**Provided passage:**
Spark jobs typically run on clusters of machines. A single machine hosts the "driver" application, which constructs a graph of jobs - e.g., reading data from a source, filtering, transforming, and joining records, and writing results to some sink- and manages execution of those jobs. Spark's fundamental abstraction is the Resilient Distributed Dataset (RDD), which encapsulates distributed reads and modifications of records. While RDDs can be used directly, it is far more common to work with Spark Datasets or Dataframes, which is an API that adds explicit schemas for better performance and the ability to interact with datasets using SQL. The Dataframe's declarative API enables Spark to optimize jobs by analyzing and manipulating an abstract query plan prior to execution.

Collecting Lineage in Spark

Collecting lineage requires hooking into Spark's ListenerBus in the driver application and collecting and analyzing execution events as they happen. Both raw RDD and Dataframe jobs post events to the listener bus during execution. These events expose the structure of the job, including the optimized query plan, allowing the Spark integration to analyze the job for datasets consumed and produced, including attributes about the storage, such as location in GCS or S3, table names in a relational database or warehouse, such as Redshift or Bigquery, and schemas. In addition to dataset and job lineage, Spark SQL jobs also report logical plans, which can be compared across job runs to track important changes in query plans, which may affect the correctness or speed of a job.

**The problem:** According to the passage on Spark and lineage collection, what is Spark's fundamental abstraction?

**Supplied data:**
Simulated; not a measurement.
{"formula": "LaAg3Al2", "space_group": "P6/mmm", "property": "surface energy and work function", "of": {"face": "(1 0 -1 0)", "termination": "half a plane of LaAg, with Al at 1.66 Å beneath it as cut"}, "method": {"name": "r²SCAN on a slab", "program": "dft", "known_error": "In our r²SCAN tests, work functions were 0.2 eV too low on average and up to 0.7 (37 faces of 16 crystals), and five elements' mean surface energies within 21% of measurement; compounds' are untested."}, "notes": ["The surface stress is rough: in our test on one face of a metal, it went from 0.8 to 1.9 N/m with the mesh and the thickness.", "The cut leaves half of one plane on each side, and a face that ends in a whole plane can have very different values.", "The slab is bare and stoichiometric. A learned potential (PET-OMat) chose its cut and starting positions, from which r²SCAN relaxed it. A reconstruction may have been missed, and no other thickness was tried.", "The remaining notes are on the crystal's structure and ground state.", "A real form can lie above another if it is made at high pressure or temperature. DFT can also misrank two forms, as r²SCAN puts rutile above anatase, and hcp Co above bcc."], "structure": {"cell": {"a": 5.754, "c": 4.239}, "sites": [["La", "1a", 0, 0, 0], ["Ag", "3g", 0.5, 0, 0.5], ["Al", "2c", "1/3", "2/3", 0]], "relaxed_in": "r²SCAN", "starting_structure": "a calculated one from the Materials Project", "slab": {"atoms": 36, "thickness_A": 14.9, "surface_cell": {"a": 7.15, "b": 7.15, "gamma": 72.8}}}, "values": {"surface_energy_J_per_m2": 1.23, "work_function_eV": 3.0, "tensile_surface_stress_averaged_over_directions_N_per_m": 1.1, "outer_atoms_move_out_from_slab_middle_A": {"La": -0.4, "Ag": -0.13}}, "ground_state": {"method": "r²SCAN", "program": "dft", "energy_above_hull_meV_per_atom": 85, "magnetic_order": "none"}, "notes_on_the_results": {"notes": ["The cut breaks 24.6 La–Ag (3.57 Å), 12.3 La–Al (3.32 Å), 8.2 Ag–Ag (2.88 Å), 8.2 Ag–Al (2.69 Å) and 4.1 La–La (4.24 Å) bonds per nm², for the two new faces together.", "Another cut of this face gives 1.19 J/m², as the mean of its two sides.", "Another cut of this face gives 1.18 J/m², as the mean of its two sides.", "The remaining notes are on the crystal's structure and ground state.", "The crystal lies 85 meV per atom above another structure of this formula, one from the Materials Project in space group Cmmm."]}, "run_times": {"this_property": ["The learned potential PET-OMat, first guess at the structure, which DFT may not use (6 atoms): 10 s on 4 vCPUs (AMD EPYC).", "The learned potential PET-OMat, screening and relaxations of candidate slabs, 3 runs (at most 112 atoms): from 31 s (1 face) to 4.1 min (12 faces) on 16 vCPUs, summing to 5.4 min.", "r²SCAN relaxation in a fixed cell, 7 runs (cell with vacuum): from 20 s (24 atoms, 49 k-points, 6 steps) to 2.8 min (60 atoms, 18 k-points, 5 steps) on 16 vCPUs (AMD EPYC), summing to 8.9 min.", "r²SCAN single point, 10 runs: from 17 s (24 atoms, 100 k-points, cell with vacuum) to 2.2 min (60 atoms, 32 k-points, cell with vacuum) on 16 vCPUs (AMD EPYC), summing to 9.3 min.", "r²SCAN single point, 3 runs (6 atoms): from 17 s (1,600 k-points) to 47 s (1,792 k-points) on 4 vCPUs (AMD EPYC), summing to 1.8 min.", "Together these used 6.4 vCPU-hours.", "These runs were for 7 cuts of its faces together."]}}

**Answer box:** The Resilient Distributed Dataset (RDD)